What you are asked to do: Which values stand inside the parentheses after "Iterators.PrefetchState" in the Iterators.jl thread? List all four in order, keeping repeats.

Provided passage:
========

Iterators.jl
Iterators.jl copied to clipboard
[WIP] mergesorted
Alternative version of #62. The main difference is that function safenext()
and complete()
are replaced with one another iterator PrefetchIterator
which constantly keeps 1 element in cache, making it available for comparison without actually moving an iterator pointer (see this comment for details why it is needed at all). Compared with #62, this version:
- is more type stable (assuming type stable iterator)
- cannot handle empty iterators (since
PrefetchIterator
reads 1 element during construction)
Hmm, I now have doubts regarding type stability of this solution as well. Although I never use nothing
, Julia still fails to infer types:
julia> it = PrefetchIterator(1:10)
Iterators.PrefetchIterator(1:10)
julia> s = start(it)
Iterators.PrefetchState(1,1,2,1)

========

Extracted information:
First-principles data

crystal	space group	system	functional	remark	result
tetragonal InPt5Co4	P4/mmm	-	LDA	-	stiffness matrix element C13 198.0 GPa; stiffness matrix element C33 324.1 GPa; stiffness matrix element C44 94.63 GPa; maximum site-projected spin moment 1.796 μB; μ_orb of the most magnetic element 0.082 μB; ν_VRH 0.331
LaFe2Si	P63/mmc	-	r²SCAN	-	stiffness matrix element C13 51.08 GPa; stiffness matrix element C33 133.6 GPa; stiffness matrix element C44 14.92 GPa; maximum site-projected spin moment 2.020 μB; ν_VRH 0.279; speed of sound (longitudinal, polycrystalline) 4.161 km/s
trigonal Al4SrBaO8	P-31m	-	GGA-PBEsol	-	stiffness matrix element C13 57.01 GPa; stiffness matrix element C33 152.5 GPa; stiffness matrix element C44 47.46 GPa; ν_VRH 0.292; speed of sound (longitudinal, polycrystalline) 6.494 km/s; S-wave velocity of the polycrystalline material 3.522 km/s
HfFe4Al8	I4/mmm	at 5 GPa	r²SCAN	-	stiffness matrix element C13 61.29 GPa; stiffness matrix element C33 354.9 GPa; stiffness matrix element C44 83.36 GPa; maximum site-projected spin moment 1.748 μB; ν_VRH 0.223; speed of sound (longitudinal, polycrystalline) 7.150 km/s
rhombohedral TiBaP2	R-3m	-	GGA-PBEsol	-	stiffness matrix element C13 59.67 GPa; stiffness matrix element C33 151.5 GPa; stiffness matrix element C44 60.13 GPa; ν_VRH 0.276; speed of sound (longitudinal, polycrystalline) 5.245 km/s; S-wave velocity of the polycrystalline material 2.915 km/s
trigonal RuNaS2	P-3m1	-	r²SCAN	-	stiffness matrix element C13 39.17 GPa; stiffness matrix element C33 106.3 GPa; stiffness matrix element C44 33.29 GPa; ν_VRH 0.301; speed of sound (longitudinal, polycrystalline) 5.236 km/s; S-wave velocity of the polycrystalline material 2.792 km/s
trigonal AlBN2	P3m1	-	r²SCAN	-	stiffness matrix element C13 114.9 GPa; stiffness matrix element C33 664.9 GPa; stiffness matrix element C44 132.0 GPa; ν_VRH 0.263; HV (empirical estimate) 22.15 GPa; speed of sound (longitudinal, polycrystalline) 11.72 km/s
tetragonal Al2CS	P-4m2	-	GGA-PBEsol	-	stiffness matrix element C13 82.49 GPa; stiffness matrix element C33 188.4 GPa; stiffness matrix element C44 82.25 GPa; ν_VRH 0.263; speed of sound (longitudinal, polycrystalline) 8.774 km/s; S-wave velocity of the polycrystalline material 4.974 km/s
tetragonal Pb4SSe2Te	P4/mmm	-	r²SCAN	-	stiffness matrix element C13 11.95 GPa; stiffness matrix element C33 122.2 GPa; stiffness matrix element C44 15.91 GPa; ν_VRH 0.263; speed of sound (longitudinal, polycrystalline) 3.311 km/s; S-wave velocity of the polycrystalline material 1.877 km/s
MgInAlTe4	I-4	-	GGA-PBEsol	-	stiffness matrix element C13 21.66 GPa; stiffness matrix element C33 41.72 GPa; stiffness matrix element C44 20.95 GPa; ν_VRH 0.268; speed of sound (longitudinal, polycrystalline) 3.114 km/s; S-wave velocity of the polycrystalline material 1.752 km/s
tetragonal LaSb2O4Cl	P4/mmm	-	r²SCAN	-	stiffness matrix element C13 33.54 GPa; stiffness matrix element C33 97.28 GPa; stiffness matrix element C44 9.75 GPa; ν_VRH 0.327; speed of sound (longitudinal, polycrystalline) 4.429 km/s; S-wave velocity of the polycrystalline material 2.245 km/s
tetragonal AgPdZr	I4mm	-	r²SCAN	-	stiffness matrix element C13 100.7 GPa; stiffness matrix element C33 234.0 GPa; stiffness matrix element C44 58.44 GPa; ν_VRH 0.340
hexagonal GaBN2	P-6m2	-	BEEF-vdW	doubtful: it relaxed to a cell whose proportions differ from the given one's by over 8%	stiffness matrix element C13 -0.04 GPa; stiffness matrix element C33 12.02 GPa; stiffness matrix element C44 0.31 GPa; ν_VRH 0.404
IrCo4Ni3	P3m1	-	GGA-PBEsol	-	stiffness matrix element C13 137.8 GPa; stiffness matrix element C33 440.7 GPa; stiffness matrix element C44 98.63 GPa; maximum site-projected spin moment 1.712 μB; ν_VRH 0.296; speed of sound (longitudinal, polycrystalline) 5.976 km/s
rhombohedral LaFAt2	R3m	-	vdW-DF2	-	stiffness matrix element C13 7.04 GPa; stiffness matrix element C33 23.18 GPa; stiffness matrix element C44 3.98 GPa; ν_VRH 0.311
tetragonal Ni12MnFe3	P4/mmm	-	r²SCAN	-	stiffness matrix element C13 161.4 GPa; stiffness matrix element C33 291.8 GPa; stiffness matrix element C44 149.9 GPa; maximum site-projected spin moment 3.662 μB; ν_VRH 0.277; speed of sound (longitudinal, polycrystalline) 6.289 km/s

========

Result: 1, 1, 2, 1